OLYMPIA — A stiffening of state DUI laws championed by Gov. Jay Inslee and a bipartisan group of lawmakers cleared its first legislative hurdle Tuesday, moving out of the Senate Law & Justice Committee unanimously.
Among other items, Senate Bill 5912 would add 10 days in jail to all minimum DUI sentences, make drunken driving a felony on the fourth conviction (it currently is on the fifth) and make the installation of an ignition interlock device a requirement for repeat DUI offenders to be released from jail.
The bill also would pilot a 24/7 alcohol-monitoring program as an alternative to prison, restrict deferred sentencing in drunken driving cases and expand DUI courts.

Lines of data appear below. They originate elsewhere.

Relaxed surfaces of MnFeAl4 (Cmmm)

Miller indices refer to the conventional cell with roughly a = 4.3 Å, b = 8.4 Å, c = 4.3 Å. A slab's termination, or an adsorbate's site, needn't be the most stable one. Unless it was free, the lattice is the bulk crystal's, which may come from another functional.

A (010) slab (16 Al, 4 Fe and 4 Mn atoms), relaxed in r2SCAN:
24
Lattice="4.365 0 0 0 4.3688 0 0 0 29.9142" pbc="T T F"
Al 0 0 7.303
Al 2.182 2.184 7.304
Fe 2.182 0 8.543
Mn 0 2.184 8.511
Al 0 0 9.873
Al 2.182 2.184 9.877
Al 2.182 0 11.454
Al 0 2.184 11.451
Mn 0 0 12.804
Fe 2.182 2.184 12.805
Al 2.182 0 14.167
Al 0 2.184 14.162
Al 2.182 2.184 15.748
Al 0 0 15.752
Fe 2.182 0 17.109
Mn 0 2.184 17.111
Al 0 0 18.464
Al 2.182 2.184 18.46
Al 2.182 0 20.037
Al 0 2.184 20.041
Mn 0 0 21.402
Fe 2.182 2.184 21.372
Al 2.182 0 22.611
Al 0 2.184 22.612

Those items all were agreed upon in recent negotiations between Inslee and the leaders of the Senate and House committees with jurisdiction over DUI issues. But the question of how to pay for them remains a key sticking point.
On Tuesday, the unanimous committee vote belied concerns from Democrats that the proposal doesn’t give enough money to local governments to implement the changes or devote enough to treatment.
Before the vote, senators made clear they were voting on the policy, not the financials of the plan.
The Senate version of the bill will next go to the budget committee that will decide if the state can afford the changes.
The House Public Safety Committee is expected to vote on a similar proposal soon.
Despite the remaining hurdles, Inslee expressed optimism about the bill in an afternoon news conference.
“I’m very happy about this,” he said. “I think this bodes well for us getting this done this special session.”